Sunday, February 14, 2010

Jack Kelly and a bit more ...

Well, I am still not posting quite as mush as I should (cough *taxes*), but when Jack Kelly pens a column on global warming, it is a bit like catnip to blogging tabby ... or something. Anyway, I read Kelly column this morning, and then read Davoe's post on it on 2 Political Junkies a bit later. But I swear I came up with my own independent conclusions ahead of reading 2PJ's (which actually probably aren't Davoe's anyway). And those conclusions are .... ah, I got nothing.

Wait no, I was just having a bit of fun with you, I really do have something, which is that Jack complains through the whole column about what journalists are saying about global warming, as if that proves something. Then, at the end, he quotes someone from the National Review complaining about how US journalists aren't covering the stolen emails from east Anglia, and how those emails invalidate the whole of global warming. To which my reaction was "Wha ...?".

I mean, Kely is right about a bit here and there. Kelly mentions a converation on the View and how the women got some specifics wrong on global warming (while making a different point) and how Bobby Kennedy made a silly assessment and prediction a year and a half ago. Although Kelly doesn't mention it, I will throw in for free that Al Gore misquoted a climate scientist recently, Gore saying in ten years there would be no ice in the Arctic.

Action item: According to the blog post about Jack Kelly's global warming column, on which blog did Davoe's post about that column appear?

Supplied data:
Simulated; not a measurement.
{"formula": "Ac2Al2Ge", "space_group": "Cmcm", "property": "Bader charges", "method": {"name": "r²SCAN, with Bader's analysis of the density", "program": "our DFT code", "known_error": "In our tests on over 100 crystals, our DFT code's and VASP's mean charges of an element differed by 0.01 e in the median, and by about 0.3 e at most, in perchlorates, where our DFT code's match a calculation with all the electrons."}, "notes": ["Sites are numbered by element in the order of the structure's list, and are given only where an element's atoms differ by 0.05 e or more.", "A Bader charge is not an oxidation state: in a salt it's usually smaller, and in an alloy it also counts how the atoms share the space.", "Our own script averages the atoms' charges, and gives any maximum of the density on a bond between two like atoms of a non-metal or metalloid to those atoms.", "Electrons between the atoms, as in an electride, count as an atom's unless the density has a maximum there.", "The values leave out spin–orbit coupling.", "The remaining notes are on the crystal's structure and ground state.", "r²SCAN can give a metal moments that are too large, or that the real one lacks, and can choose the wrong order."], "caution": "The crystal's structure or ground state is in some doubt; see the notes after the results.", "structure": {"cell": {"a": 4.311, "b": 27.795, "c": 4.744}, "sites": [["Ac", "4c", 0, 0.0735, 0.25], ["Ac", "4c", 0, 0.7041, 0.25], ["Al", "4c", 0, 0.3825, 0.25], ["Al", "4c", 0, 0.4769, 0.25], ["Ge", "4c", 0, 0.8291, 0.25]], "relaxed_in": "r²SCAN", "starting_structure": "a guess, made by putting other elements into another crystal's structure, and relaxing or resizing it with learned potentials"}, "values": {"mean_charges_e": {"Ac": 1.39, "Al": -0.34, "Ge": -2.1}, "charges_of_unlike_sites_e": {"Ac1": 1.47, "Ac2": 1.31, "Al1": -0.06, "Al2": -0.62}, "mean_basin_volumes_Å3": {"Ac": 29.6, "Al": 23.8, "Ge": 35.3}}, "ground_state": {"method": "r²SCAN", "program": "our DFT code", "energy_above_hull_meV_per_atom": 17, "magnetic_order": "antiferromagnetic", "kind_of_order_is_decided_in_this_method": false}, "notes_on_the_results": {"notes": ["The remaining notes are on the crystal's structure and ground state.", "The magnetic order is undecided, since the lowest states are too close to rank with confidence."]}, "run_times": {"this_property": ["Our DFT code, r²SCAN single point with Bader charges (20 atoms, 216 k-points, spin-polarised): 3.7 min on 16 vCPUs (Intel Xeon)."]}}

...

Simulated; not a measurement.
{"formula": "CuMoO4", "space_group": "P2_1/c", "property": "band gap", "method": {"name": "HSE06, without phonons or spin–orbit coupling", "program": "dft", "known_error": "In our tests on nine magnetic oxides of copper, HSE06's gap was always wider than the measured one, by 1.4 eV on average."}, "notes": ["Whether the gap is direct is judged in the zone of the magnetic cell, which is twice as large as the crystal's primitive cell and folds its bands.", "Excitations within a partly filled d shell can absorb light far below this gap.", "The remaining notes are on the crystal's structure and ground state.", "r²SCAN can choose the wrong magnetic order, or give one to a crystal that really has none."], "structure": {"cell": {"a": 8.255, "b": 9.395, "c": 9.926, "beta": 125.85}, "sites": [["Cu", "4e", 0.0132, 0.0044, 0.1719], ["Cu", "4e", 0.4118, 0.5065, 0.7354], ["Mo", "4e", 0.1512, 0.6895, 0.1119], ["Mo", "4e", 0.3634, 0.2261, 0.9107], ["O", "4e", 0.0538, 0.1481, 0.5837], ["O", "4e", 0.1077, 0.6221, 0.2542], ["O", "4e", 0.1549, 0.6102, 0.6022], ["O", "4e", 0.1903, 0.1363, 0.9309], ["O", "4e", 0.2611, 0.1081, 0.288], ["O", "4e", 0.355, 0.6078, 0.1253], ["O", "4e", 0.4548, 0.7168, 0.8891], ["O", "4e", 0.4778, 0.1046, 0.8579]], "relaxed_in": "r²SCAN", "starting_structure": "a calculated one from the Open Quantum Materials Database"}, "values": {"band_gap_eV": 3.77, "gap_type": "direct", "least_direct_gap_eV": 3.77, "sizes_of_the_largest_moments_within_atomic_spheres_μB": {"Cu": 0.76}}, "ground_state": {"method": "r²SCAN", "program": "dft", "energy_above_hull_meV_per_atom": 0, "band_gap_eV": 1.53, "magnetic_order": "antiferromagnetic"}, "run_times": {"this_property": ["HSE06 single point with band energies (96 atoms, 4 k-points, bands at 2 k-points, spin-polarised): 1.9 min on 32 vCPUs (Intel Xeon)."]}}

Finished task: It appeared on 2 Political Junkies.